BRIEF: Copy verbatim the material from its first line to the line that holds "V/N 14.6 Å3/atom", including that line.

╭──

{"formula": "Mg2Cd2HgSe5", "sg": "C2, No. 5", "xc": "r2SCAN", "hole mass (harmonic mean over directions) [m_e]": 0.407}
{"formula": "In4Te3S3", "sg": "P1, No. 1", "xc": "PBEsol", "remark": "doubtful", "hole mass (harmonic mean over directions) [m_e]": 0.294}
{"formula": "Sn2SSe", "sg": "Amm2, No. 38", "xc": "r2SCAN+rVV10", "hole mass (harmonic mean over directions) [m_e]": 0.106}
{"formula": "ZrSSe", "sg": "P3m1, No. 156", "case": "two-dimensional (2D) nanosheet, number of layers: 1", "xc": "rev-vdW-DF2", "hole mass (harmonic mean over directions) [m_e]": 0.201}
{"formula": "orthorhombic germanium monosulfide", "xc": "rev-vdW-DF2", "remark": "doubtful", "hole mass (harmonic mean over directions) [m_e]": 0.480, "experiment": "hole mass 1.59 m_e (orthorhombic layered, along b, 77 K, ARPES)"}
{"formula": "Ge4TeSe3", "case": "two-dimensional (2D) nanosheet", "xc": "LDA", "hole mass (harmonic mean over directions) [m_e]": 0.123, "energy of mixing from GeTe and GeSe as such sheets [meV/atom]": 6.604}
{"formula": "MnSb2F12", "sg": "P-1, No. 2", "case": "two-dimensional (2D) nanosheet, 2-layer stack", "xc": "LDA", "remark": "doubtful", "hole mass (harmonic mean over directions) [m_e]": 3.350}
{"formula": "CdZn4S4Se", "sg": "R3m, No. 160", "xc": "PBEsol", "hole mass (harmonic mean over directions) [m_e]": 0.325}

Crystal  Symmetry  System  observed  Method  Remark  Result
Nb6Pt3CuNi2  C2/m  at p = 10 GPa  -  r2SCAN+SOC  -  V/N 14.6 Å3/atom
RbK3Zn2As2H2  Pm  under uniaxial strain of -2.4% in the [001] direction  -  DFT-PBEsol  -  min. optical phonon freq. at Γ (imag. as negative) 47.71 cm⁻¹; direction-averaged optical dielectric constant 6.032; orientationally averaged refractive index in the long-wavelength limit 2.456
LiCuAl2Te4  I-4  -  -  PET-MAD-S 1.6 (machine-learned potential)  -  C44 24.98 GPa; ν (Hill average) 0.305; polycrystalline longitudinal sound velocity 3.728 km/s; S-wave velocity of the polycrystalline material 1.976 km/s; Debye temperature from elastic constants 215.2 K
Ca2LaNbO6  I4/m  -  -  DFT-PBEsol  -  min. optical phonon freq. at Γ (imag. as negative) -200.3 cm⁻¹; direction-averaged optical dielectric constant 4.834; orientationally averaged refractive index in the long-wavelength limit 2.199; birefringence (ne − no) 0.036
TaCo2B2  I4/mmm  -2.25% biaxial strain in the (110) plane, other dimensions held  -  DFT-r2SCAN  -  min. optical phonon freq. at Γ (imag. as negative) 170.6 cm⁻¹
SiC3O8  C2  -  -  DFT-PBEsol  doubtful  directionally averaged hole effective mass (harmonic mean) 2.782 m_e
Ba2AgSbO6  I4/m  -  -  DFT-PBEsol  -  arithmetic mean of the Voigt and Reuss shear moduli 38.58 GPa; VRH-averaged elastic modulus E 103.7 GPa; C11 206.6 GPa; C12 88.48 GPa; C13 81.97 GPa
CaPdZnGa  R3m  -  -  DFT-r2SCAN  -  DOS within ~0.2 eV of EF 0.468 states/eV per atom; avg. Fermi velocity vF 6.374 10⁵ m/s; direction-averaged Drude plasma frequency 5.735 eV; Drude plasma frequency for light polarized in the basal plane 6.638 eV; unscreened plasma frequency along c 3.246 eV; directionally averaged resistivity–mean free path product 12.18 10⁻¹⁶ Ω m²
GeSi7  Cmm2  -  -  DFT (LDA)  doubtful: the gap is so narrow that the bands may be crossed or inverted  computed lowest direct bandgap 0.276 eV
CuBC4N4  P-43m  -  -  DFT-r2SCAN  -  V/N 15.6 Å3/atom
δ-AuSn  -  -  volume = 22.35 Å³/atom (diffraction)  PBEsol+SOC  -  V/N 22.3 Å3/atom
Cs3Au2I  Immm  -  -  DFT-r2SCAN  doubtful  directionally averaged hole effective mass (harmonic mean) 1.265 m_e
ScAlCO  P63mc  under uniaxial strain of +1.6% in the [1-100] direction  -  DFT-r2SCAN  -  computed band gap 1.47 eV
Zr2S  P-3m1  -  -  r2SCAN+SOC  -  DOS within ~0.2 eV of EF 0.349 states/eV per atom; avg. Fermi velocity vF 3.782 10⁵ m/s
L12 VPd3  -  -  -  DFT-PBEsol  -  magnetic moment per atom 0.30 μB per atom
MoNb4N5  P-6m2  -  -  WC  -  DOS within ~0.2 eV of EF 0.238 states/eV per atom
First-principles data

D019 Fe3Ga (space group P6_3/mmc, No. 194), -0.8% isotropic strain within the (10-10) plane
functional: HSE
calculated E_g: 0.0 eV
Computed values

C26H28N4O10 (space group P-1); r²SCAN+rVV10; effective hole mass parallel to a 3.4 m_0
EuCuF6 (space group R-3); r²SCAN; hole effective mass in the ab plane 23 m_0; m_h* (∥ c) 16 m_0
Cs2CdCr4O14·2H2O (space group P-1); r²SCAN; hole effective mass m_h* at 6° from [010] 5.3 m_0; hole effective mass m_h* at 6° to the [101] axis 8.9 m_0; hole effective mass m_h* at 13° to the [10−1] axis 48 m_0
Ti3O3N2 (space group Cmc2_1); r²SCAN; m_h* (∥ c) 1.2 m_0; effective hole mass parallel to a 2.0 m_0; m_h* (∥ b) 7.0 m_0
Na2BaS2 (space group P-3m1); r²SCAN+rVV10; hole effective mass in the ab plane 2.4 m_0; m_h* (∥ c) 2.5 m_0
RbAgH2Br4 (space group I222); r²SCAN+rVV10; effective hole mass parallel to a 2.5 m_0; m_h* (∥ b) 3.9 m_0; m_h* (∥ c) 4.7 m_0
Ba7Sb4O (space group C2/m); r²SCAN+rVV10; hole effective mass m_h* at 3° from the (100) normal 1.9 m_0; m_h* (∥ b) 2.5 m_0; hole mass 3° off the c-axis 3.7 m_0
K2ThSnTe4 (space group P2/m); r²SCAN+rVV10; m_h at 7° to [100] 0.35 m_0; m_h* (∥ b) 1.6 m_0; hole effective mass m_h* at 7° from the (001) normal 3.7 m_0
Na4Ra3P4 (space group Immm); r²SCAN+rVV10; m_h* (∥ b) 0.36 m_0; effective hole mass parallel to a 0.87 m_0; m_h* (∥ c) 4.3 m_0
Rb2TlNpF8 (space group I-4m2); r²SCAN; hole effective mass in the ab plane 7.0 m_0
Al2CS (space group I-42d); r²SCAN; hole effective mass in the ab plane 0.76 m_0; m_h* (∥ c) 1.1 m_0
Ba4FeRh2O9 (space group P321); r²SCAN+U; m_h* (∥ c) 2.8 m_0
HgAl2S4 (space group I-4); r²SCAN; hole effective mass in the ab plane 2.3 m_0; m_h* (∥ c) 2.4 m_0
PbC2O4 (space group P-1); r²SCAN+rVV10; hole effective mass m_h* at 10° to the [101] axis 0.96 m_0; hole effective mass m_h* at 19° to the [1−1−1] axis 2.0 m_0; hole effective mass m_h* at 20° to the [11−1] axis 5.4 m_0
CsCdInBr6 (space group P312); r²SCAN+rVV10; hole effective mass in the ab plane 3.0 m_0
Sr3V(BO3)3 (space group R-3); r²SCAN+U; hole effective mass in the ab plane 45 m_0; m_h* (∥ c) 41 m_0
Ti2VCl6 (space group C2/m); r²SCAN+U+rVV10; m_h* (∥ b) 6.5 m_0
BaTmFe4O7 (space group P2_1); r²SCAN+U; m_h* (∥ b) 17 m_0; m_h at 12° to [100] 44 m_0
NdMnPO (space group P4/nmm); r²SCAN; hole effective mass in the ab plane 0.75 m_0; m_h* (∥ c) 16 m_0
K2TlBO3 (space group Pmmn); r²SCAN; effective hole mass parallel to a 0.54 m_0; m_h* (∥ b) 8.9 m_0; m_h* (∥ c) 9.0 m_0
C13H12ClCuN9S (space group Cmc2_1); r²SCAN+rVV10; m_h* (∥ c) 5.9 m_0; m_h* (∥ b) 19 m_0; effective hole mass parallel to a 34 m_0
C9H6N2O (space group P-1); r²SCAN+rVV10; effective hole mass m_h parallel to [1−10] 3.3 m_0; hole effective mass m_h* at 5° to the [110] axis 46 m_0
TlBaMnCl5 (space group C2/c); r²SCAN+U+rVV10; effective hole mass parallel to a 1.7 m_0; m_h* (∥ b) 49 m_0
CaMgF4 (space group P4/nbm); r²SCAN; hole effective mass in the ab plane 12 m_0; m_h* (∥ c) 10 m_0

╰──

ANSWER SPACE:
{"formula": "Mg2Cd2HgSe5", "sg": "C2, No. 5", "xc": "r2SCAN", "hole mass (harmonic mean over directions) [m_e]": 0.407}
{"formula": "In4Te3S3", "sg": "P1, No. 1", "xc": "PBEsol", "remark": "doubtful", "hole mass (harmonic mean over directions) [m_e]": 0.294}
{"formula": "Sn2SSe", "sg": "Amm2, No. 38", "xc": "r2SCAN+rVV10", "hole mass (harmonic mean over directions) [m_e]": 0.106}
{"formula": "ZrSSe", "sg": "P3m1, No. 156", "case": "two-dimensional (2D) nanosheet, number of layers: 1", "xc": "rev-vdW-DF2", "hole mass (harmonic mean over directions) [m_e]": 0.201}
{"formula": "orthorhombic germanium monosulfide", "xc": "rev-vdW-DF2", "remark": "doubtful", "hole mass (harmonic mean over directions) [m_e]": 0.480, "experiment": "hole mass 1.59 m_e (orthorhombic layered, along b, 77 K, ARPES)"}
{"formula": "Ge4TeSe3", "case": "two-dimensional (2D) nanosheet", "xc": "LDA", "hole mass (harmonic mean over directions) [m_e]": 0.123, "energy of mixing from GeTe and GeSe as such sheets [meV/atom]": 6.604}
{"formula": "MnSb2F12", "sg": "P-1, No. 2", "case": "two-dimensional (2D) nanosheet, 2-layer stack", "xc": "LDA", "remark": "doubtful", "hole mass (harmonic mean over directions) [m_e]": 3.350}
{"formula": "CdZn4S4Se", "sg": "R3m, No. 160", "xc": "PBEsol", "hole mass (harmonic mean over directions) [m_e]": 0.325}

Crystal  Symmetry  System  observed  Method  Remark  Result
Nb6Pt3CuNi2  C2/m  at p = 10 GPa  -  r2SCAN+SOC  -  V/N 14.6 Å3/atom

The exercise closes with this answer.